Transition state wave packet study of hydrogen diffusion on Cu(100) surface

Abstract

The transition state wave packet (TSWP) approach to the thermal rate constant based on the flux-flux autocorrelation function is used to investigate the diffusion dynamics of an H atom on the Cu(100) surface in the uncorrelated hopping regime. The high efficiency of the approach makes it feasible to include up to eight Cu modes explicitly in the time dependent quantum simulation. This is necessary since on the rigid surface the flux-flux autocorrelation function never decays to a negligibly small value to give a converged rate constant. For short times, the Cu modes included dynamically merely have a zero-point-energy effect on the flux-flux autocorrelation function. For longer times, however, the Cu modes absorb the activation energy of the H atom and effectively suppress recrossing of the transition state surface, resulting in convergence of the autocorrelation function and the hopping rate.

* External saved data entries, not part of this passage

Crystal  Symmetry  System  Method  Remark  Result  experiment
W-Al compound W2Al3  I4/mmm  -  DFT (r2SCAN)  -  single-crystal elastic constant C33 310.9 GPa; single-crystal elastic constant C44 107.7 GPa; orientationally averaged unscreened plasma frequency 4.350 eV; Drude plasma frequency for light polarized in the basal plane 4.670 eV; c-axis Drude plasma frequency 3.626 eV; product of resistivity and electron mean free path, averaged over directions 13.46 10⁻¹⁶ Ω m²  -
indium gallium phosphide (InGaP2)  R-3m  -  DFT (PBE)  -  volume 19.6 Å³/atom  -
tungsten molybdenum silicide (WMoSi)  F-43m  cell parameters taken from WRuSi  DFT (r2SCAN)  -  density of electronic states g(E) within roughly 0.2 eV on either side of the Fermi level 0.600 states/eV per atom; average band velocity magnitude at EF 5.869 10⁵ m/s  -
In2BP2As  I-4m2  -  DFT (PBEsol)  -  volume 20.8 Å³/atom  -
hafnium zirconium niobium nitride (HfZrNb2N4)  P-6m2  cell parameters taken from HfTaNb2N4  DFT (r2SCAN)  -  density of electronic states g(E) within roughly 0.2 eV on either side of the Fermi level 0.327 states/eV per atom  -
rock-salt BaSe  Fm-3m  -  DFT (PBEsol)  -  cell length a 6.557 Å; D_calc 5.096 g/cm³; nearest-neighbor distance averaged over all atoms 3.279 Å  a = 6.6 Å (cubic, 298 K), density = 5.02 g/cm³ (cubic, 298 K)
rock-salt CsBr  -  -  DFT (PBE)  -  volume 50.5 Å³/atom  -
hafnium nickel germanide (HfNiGe)  F-43m  -  DFT (PBE)  -  ΔHf -0.74 eV per atom  -
cubic ZrC  -  -  DFT (r2SCAN)  without LO-TO splitting  maximum zone-center phonon frequency (no LO-TO splitting) 405 cm^-1  zone-centre TO phonon = 434 cm⁻¹ (zone-centre optical mode, TO and LO not distinguished)
rock-salt HfC  -  -  DFT (PBEsol)  -  density of electronic states g(E) within roughly 0.4 eV on either side of the Fermi level 0.152 states/eV per atom; orientationally averaged unscreened plasma frequency 3.549 eV; product of resistivity and electron mean free path, averaged over directions 27.07 10⁻¹⁶ Ω m²  -
tantalum arsenide (TaAs)  P-62m  -  DFT (PBE)  -  computed bandgap energy 0.00 eV  -
Zn2SO  P-4m2  -  DFT (PBE)  -  volume 15.8 Å³/atom  -
SiSn  R-3m  -  PET-OMAD-S (machine-learned potential)  -  volume 26.5 Å³/atom  -
B20 OsSi  -  -  PET-MAD-S 1.6 (machine-learned potential)  -  isotropic average of the lattice thermal conductivity tensor at room temperature 17.60 W m⁻¹ K⁻¹; Tr(κL)/3 at room temperature with zero isotopic mass variance 17.84 W m⁻¹ K⁻¹  -
AlBP2  P-4m2  -  DFT (PBEsol)  without LO-TO splitting  maximum zone-center phonon frequency (no LO-TO splitting) 666 cm^-1  -
TaTiGe2Si2  F222  -  DFT (r2SCAN)  -  ΔHf -0.37 eV per atom  -
antifluorite Mg2Sn  Fm-3m  -  DFT (PBE)  -  lowest zone-centre optic mode frequency (negative when imaginary) 184.0 cm^-1  -
KInSe2  I4/mcm  -  DFT (PBEsol)  -  polarization-averaged long-wavelength refractive index 2.478  -
HgZn2Se2Te  P3m1  -  mBJ  -  effective mass of electrons 0.13 mₑ  -
α-NaFeO2-type KBiS2  -  -  PET-OMAD-S (machine-learned potential)  -  single-crystal elastic constant C44 26.18 GPa; Voigt-Reuss-Hill Poisson ratio ν_VRH 0.245; polycrystalline P-wave velocity 3.849 km s⁻¹; speed of sound (shear waves, polycrystal) 2.236 km s⁻¹; θD^el 247.5 K  -
SiS2  P3221  -  DFT (PBEsol)  without LO-TO splitting  maximum zone-center phonon frequency (no LO-TO splitting) 535 cm^-1  SiS2 (bulk chain structure of edge-sharing tetrahedra, Ibam): highest zone-centre phonon = 630 cm⁻¹ (Raman)
CaPb3  Pm-3m  -  DFT (PBE)  doubtful: the cell and its end members may not have kept one structure  mixing energy relative to Ca and Pb in the Fm-3m structure -328.1 meV per atom  -
φ-AgIn2  -  pressurized to 4 GPa  WC+SOC  -  density of electronic states g(E) within roughly 0.2 eV on either side of the Fermi level 0.375 states/eV per atom  -
TiSiC2  P-4m2  biaxially strained by +1% in the (110) plane  PET-OMat-S (machine-learned potential)  -  volume 12.0 Å³/atom  -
{"formula": "tetragonal zircon BiVO4", "sg": "I41/amd", "case": "+2.4% biaxial strain in the (001) plane, other dimensions held", "xc": "PBE0", "computed E_gap [eV]": 4.7}
{"formula": "ZrTiTe4", "sg": "P2/m", "xc": "DFT (LDA)", "remark": "doubtful: the average over energy may be far from the value at the Fermi level itself, and can even change the other way", "D(E) averaged from about 0.2 eV below to about 0.2 eV above E_F [states/eV per atom]": 0.359}
{"formula": "kesterite Cu2ZnSiS4", "sg": "I-4", "xc": "hybrid DFT (HSE06)", "computed E_gap [eV]": 3.0, "measured": "Cu2ZnSiS4 (wurtz-stannite, Pmn21): band gap 2.99 eV (indirect, E perpendicular to c, extrapolated to 0 K)"}
{"formula": "Cd3Zn2Te4Se", "sg": "Cm", "xc": "SG4", "conduction-band effective mass [mₑ]": 0.06}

For this system, recrossing of the transition state surface is minimal with the medium damping present, and the converged hopping rate can be well approximated by the short time behavior of the correlation function on the rigid surface. In addition, we find that the contributions of the excited Cu modes to the hopping rate may be accurately modeled by thermal "transition state" factors. Based on this, a new quantum transition state theory (QTST) is derived. The new theory provides a general way to calculate the approximate quantum correction to the traditional TST. It also provides a systematic and flexible tool to calculate the rate constant at any desired level of accuracy between the traditional TST level and the exact result. Finally, since the surface relaxation due to the presence of the H atom lowers both the energies of H atom in the binding well and on the saddle point almost equally, it only minimally affects the hopping rate, provided the configuration of the surface atoms is fully relaxed initially. © 1999 American Institute of Physics.